Pied-à-terre tax sought by City Council members

The resolution supports state legislation that would apply an annual surcharge on homes worth more than $5 million that are not used as primary residences.

State Senator Brad Hoylman discusses his desire to

State Senator Brad Hoylman discusses his desire to create a pied-a-terre tax. Photo Credit: Linda Rosier

A new tax on pieds-a-terre may help pad the city's revenue, if some lawmakers have their way.

City Council members Mark Levine and Margaret Chin announced Monday that they would introduce a resolution later this week, with the goal of getting their colleagues to formally endorse a state-imposed surcharge on high-end second homes in the city. 

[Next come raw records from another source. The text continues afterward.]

First-principles data

aqueous conversion of [MoO2(C2O4)(H2O)2] (distorted octahedral, singlet, ligand bound by 2 carboxyl O) to [MoO2(C2HO4)(OH)(H2O)2] (octahedral, singlet, ligand bound by 1 carboxyl O, protonated at carboxyl O), balanced by liquid water; ligand, in any protonation state: oxalate by PBE0-D3(BJ)/SMD//B3LYP-D4 with no outer waters (remark: not checked against measurements) => standard Gibbs free energy change at 25 °C 13.4 kJ mol⁻¹
180° DW on (010) in o-ZrO₂ (Pca21), with the tetragonal pattern reversed and the polar layers in register, which is locally Pbca, strained across the polar axis by 0% along a and -1.5% along b by LDA on r²SCAN+rVV10 geometries (remark: not checked against measurements) => domain wall energy density -43.2 mJ/m², barrier to translate the whole wall by one step with each O remaining in its original cation tetrahedron 465.3 mJ/m²
bare C54-TiSi2(001), reaction Ru(dmpd)2 → Ru(dmpd)* + dmpd* (with further changes of bonds; Ru(dmpd)2 = bis(2,4-dimethylpentadienyl)ruthenium), 1.57 nm² cell by r²SCAN+rVV10 (remark: this method missed its lab check on barriers; a higher saddle may lie on the way; crowded by its periodic images; includes a rearrangement of the surface; other bonds change too; the adsorbed molecule has a nearly broken bond; the saddle may be that of another motion; the slab has a lower form) => transition-state energy relative to the adsorbed state 1.82 eV
reaction RuCp(CO)2* → Ru(CO)2* + (Cp)* on Ru(10-15) by harmonic transition-state theory on optB88-vdW//rev-vdW-DF2 (remark: the same calculation in rev-vdW-DF2 missed its lab check on barriers) => log10 of the forward rate constant in s⁻¹ at 200 °C 9.3, log10 of the forward rate constant in s⁻¹ at 300 °C 9.9, log10 of the forward rate constant in s⁻¹ at 400 °C 10.3, log10 of the reverse reaction rate per site in s⁻¹ at unit coverages and 300 °C 7.9
H at an interstitial site in amorphous In-Ga-Zn oxide (In:Ga:Zn = 3:2:1 at. ratio), averaged over samples by HSE06 + transition-state theory with r²SCAN prefactors (remark: a learned potential made the glass; the activation energy is too high, to judge by measurements) => log₁₀ Dq (cm² s⁻¹), q = +1, at 100 °C -17.4, log₁₀ Dq (cm² s⁻¹), q = +1, at 200 °C -14.0, log₁₀ Dq (cm² s⁻¹), q = +1, at 300 °C -11.8, log₁₀ Dq (cm² s⁻¹), q = +1, at 400 °C -10.2
RhCl(PF₃)₂ adsorbed on H-precovered Rh(111) with 12.7 H atoms per nm², slab cell with a surface area of 1.57 nm² by rev-vdW-DF2 (remark: this method missed its lab check on clean surfaces; it may split as it lands) => adsorption energy penalty vs. the clean surface (positive = weaker binding) 0.38 eV
amorphous form of InGaZnO₄, O vacancy (charge +1; the missing O was bonded to 1 In, 1 Ga and 2 Zn; nearest metals Zn at 1.6 Å, Ga at 1.9 Å, Zn at 2.3 Å, In at 3.0 Å and Ga at 3.2 Å) by DFT (r2SCAN) (remark: not checked against measurements; a learned potential made the glass; the structure isn't a minimum in HSE06; this form is never the stable one in HSE06) => standard deviation σ of the entire In, Ga and H hyperfine pattern in ESR 45.8 mT, rms EPR linewidth ΔB_rms (whole pattern, In, Ga and H hyperfine structure, top-contributing nucleus left out) 11.6 mT, spin-density participation ratio normalised to a cell of about 170 atoms 0.049
3C-Ag, substitutional Au atom (Au_Ag) by DFT-PBEsol (remark: this method missed its lab check) => change in defect formation energy at -1.5% volumetric strain under hydrostatic deformation 3 meV, change in defect formation energy at +1.5% volumetric strain under hydrostatic deformation -2 meV, E_f(ε) − E_f(0) for biaxial strain ε = -2% in the (111) plane 8 meV, E_f(ε) − E_f(0) for biaxial strain ε = +2% in the (111) plane -1 meV, formation energy relative to the unstrained crystal at -1% strain under [100] uniaxial stress 0 meV, formation energy relative to the unstrained crystal at +1% strain under [100] uniaxial stress 0 meV
first transition state in the aqueous cleavage of the Si-N bond of Si(NHSiH3)(OSiH3)(OH)-NHSiH3 (a cluster model of silicon oxynitride) by F⁻, 3 further explicit waters, etchant at 1 mol/L, associative path; at this point: Si-F forms by ωB97M-V/SMD//B3LYP-D4 => Si(central)–N(leaving) Wiberg index 0.73, partial charge on the central Si from IAO population analysis 1.82 e, leaving-nitrogen IAO charge -1.18 e, Wiberg index for the partially formed Si-F bond 0.14
alpha-GaN, Ge atom occupying a N lattice site (Ge_N), overall spin moment 1 μB when the defect charge is 0, 0 μB when it is -1 by HISS (remark: such values missed their lab check) => emission linewidth at 0 K for electron capture by the 0 charge state 0.43 eV, PL FWHM (0 K, hole capture, initial charge -1) 0.40 eV
one Cu adatom on Cu(100) with substitutional Cr at x = 0.25 in the first atomic layer by r²SCAN+rVV10 (remark: not checked against measurements; the added element's arrangement is assumed) => hopping barrier along the easiest diffusion direction 0.620 eV, exchange diffusion barrier with a surface atom 0.872 eV
amorphous In-Ga-Zn oxide (In:Ga:Zn = 1:1:2), O atom (bonded to 1 Ga and 3 Zn at 1.89 to 2.07 Å), defect-free, quenched sample 1 by HSE06 on r²SCAN geometries (remark: such values missed their lab check; a learned potential made the glass) => ¹⁷O quadrupole coupling C_Q (eQV_zz/h) -3.19 MHz
β-ZrF4(100), reaction Zr* + 4 F* + 3 Zn(C2H5)2(g) → Zr vacancy + ZrF(C2H5)3(g) + 3 ZnF(C2H5)(g) at a top Zr atom (originally bonded to 6 F), 1.54 nm² cell by RPBE//r²SCAN+rVV10 (remark: r2SCAN+rVV10 missed its lab check on which materials etch) => overall reaction energy, normalized per atom removed 4.48 eV
layer-ordered Sc-substituted AlN (layered hexagonal, no buckling allowed, 33.3 cation% Sc in total, all in alternate basal planes), variable-cell relaxation to zero stress, Al₃₂Sc₁₆N₄₈ supercell by r²SCAN+rVV10 (remark: not checked against measurements) => energy above the wurtzite phase 101.8 meV per formula unit
gaseous ZrOI2⁺, doublet, cation of: diiodooxozirconium by ωB97X-D3(BJ) => harmonic frequency 1 of 6 (lowest to highest) 101 cm^-1, harmonic frequency 2 of 6 (lowest to highest) 119 cm^-1, harmonic frequency 3 of 6 (lowest to highest) 138 cm^-1, harmonic frequency 4 of 6 (lowest to highest) 201 cm^-1, harmonic frequency 5 of 6 (lowest to highest) 256 cm^-1, harmonic frequency 6 of 6 (lowest to highest) 1058 cm^-1
amorphous Si2N2O with 1.7 NH2, 3.4 OH and 3.4 NH per nm², reaction O-H* + GeCl4 → O-GeCl3* + HCl, 1.18 nm² cell by optB88-vdW//r²SCAN+rVV10 (remark: not checked against measurements; its edge-sharing tetrahedra may be unusually reactive; one patch of a glass that a learned potential made; the slab has a lower form) => ΔE, separated reactants → separated products -0.18 eV
alpha-quartz SiO2 (space group P3221), vacancy of Si next to interstitial Li, charge -2, spin 1/2, about C1 symmetry, nucleus: Si with 4 O at 1.61 to 1.62 Å, 4.21 Å from the atom with the most spin by PBEsol on HSE06 geometries (remark: HSE06, which gave the structure, may spread the hole too far) => site spin magnetisation (Voronoi-cell integration) 0.002 electrons
wurtzite-structure AlN containing 8.33 at.% zinc and 8.33 at.% hafnium relative to total cations, (0001) film, in-plane biaxial strain -2%, a single quasi-random Al₄₀Zn₄Hf₄N₄₈ configuration by DFT (r2SCAN) (remark: not checked against measurements) => unit-cell edge length a 3.102 Å, cell parameter c 5.084 Å
2H-MoS₂ (space group P6₃/mmc, No. 194), H–Cl complex (Hᵢ–Cl_S), 2H polytype, at the measured lattice, charge 0, atom: Cl with 2 Mo at 2.53 Å and 6 S at 2.85 to 3.26 Å, part of the defect by HSE06 ΔSCF on r²SCAN geometries (remark: such values missed their lab check, which had only other elements) => Cl 2p core-level binding energy shift relative to substitutional Cl on the S site in charge state +1 -1.97 eV
the reaction chain-C6* → 2 CCC* on Mo(321), chain-C6: a chain of bare carbon atoms by harmonic transition-state theory on RPBE//rev-vdW-DF2 => log10 of the forward rate constant in s⁻¹ at 200 °C 3.5, log10 of the forward rate constant in s⁻¹ at 300 °C 5.3, log10 of the forward rate constant in s⁻¹ at 400 °C 6.5, log10 of the reverse reaction rate per site in s⁻¹ at unit coverages and 300 °C 1.7
ordered Hf₀.₅Zr₀.₅O₂ (space group Pc, No. 7), vacancy–vacancy complex (V_O–V_Hf), polar orthorhombic phase, Hf and Zr in alternate (001) planes, charge -3, spin 1/2, on the O site with 2 Hf and 1 Zr at a mean 2.11 Å, about C1 symmetry, nucleus: O with 2 Hf at 2.10 to 2.32 Å and 2 Zr at 2.14 to 2.25 Å, 2.25 Å from the atom with the most spin by r²SCAN on HSE06 geometries (remark: in a test radical the isotropic part was over 25% off the all-electron value) => isotropic part of the ¹⁷O hyperfine tensor -19.5 MHz, anisotropic ¹⁷O hyperfine coupling constant b (A∥ = a + 2b) -4.91 MHz
Ge–Ge bond scission in Ge(SiH₃)₂(OH)-GeH₃ (SiGe cluster model) by aqueous F⁻, microsolvated by 3 additional H2O, c(etchant) = 1 mol/L, direct path without an adduct by ωB97M-V/C-PCM//B3LYP-D4 (remark: this method missed its lab check; no saddle was found, so a constrained structure stands in for it) => G(TS1) − G(separated reactants) for Ge-F formation and Ge-Ge cleavage at 25 °C 110.2 kJ mol⁻¹
BOC(CH₃)(CHC(CH₃)(O)) on the (211) surface of iridium by RPBE//rev-vdW-DF2 (remark: the same calculation in rev-vdW-DF2 missed its lab check) => formation energy referenced to gas-phase BH₃, H₂O, CH₄ and H₂ 3.25 eV
a-InGaZnO (In:Ga:Zn = 1:1:4), O atom (bonded to 1 In and 3 Zn at 2.00 to 2.23 Å), pristine structure from quench run 1 by HSE06 on r²SCAN geometries (remark: such values missed their lab check; a learned potential made the glass) => ¹⁷O quadrupole coupling C_Q (eQV_zz/h) 3.64 MHz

{"compound": "Ge3Si", "space_group": "R3m", "system": "(11-20) surface, 9.8 Å film, hydrogen-capped", "method": "PBE+D3", "E_vac − E_CBM [eV]": 3.23}
{"compound": "rhombohedral GaBAs2(11-20) surface", "space_group": "R3m", "system": "7.4 Å film", "method": "RPBE", "E_vac − E_CBM [eV]": 4.26}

The resolution supports state legislation, initially introduced in 2014 and revived earlier this year, that would apply an annual surcharge on homes worth more than $5 million that are not used as primary residences. A sliding tax of between 0.5 and 4 percent of the property's value would be charged, under a measure sponsored by State Sen. Brad Hoylman and Assemb. Deborah Glick.

Many of the homes in question are vacant most of the year, according to Levine. 

"There are owners and part-time residents who are benefiting from a whole list of services, like police and fire, but they are not contributing a penny of income tax to our services," Levine said.

City Council Speaker Corey Johnson expressed support for the tax after hedge fund manager Ken Griffin purchased a penthouse at 220 Central Park South last month for a record-breaking $238 million.

Hoylman estimated that, under his bill, Griffin would pay an additional $8.9 million in taxes annually. He said the measure would be likely to bring in an additional $600 million in tax revenue.

The senator said he was not concerned that another surcharge  might drive wealthier New Yorkers out of the city and decrease the tax base. 

"Individuals who want to use New York City to stash their cash should pay more for it," Hoylman said.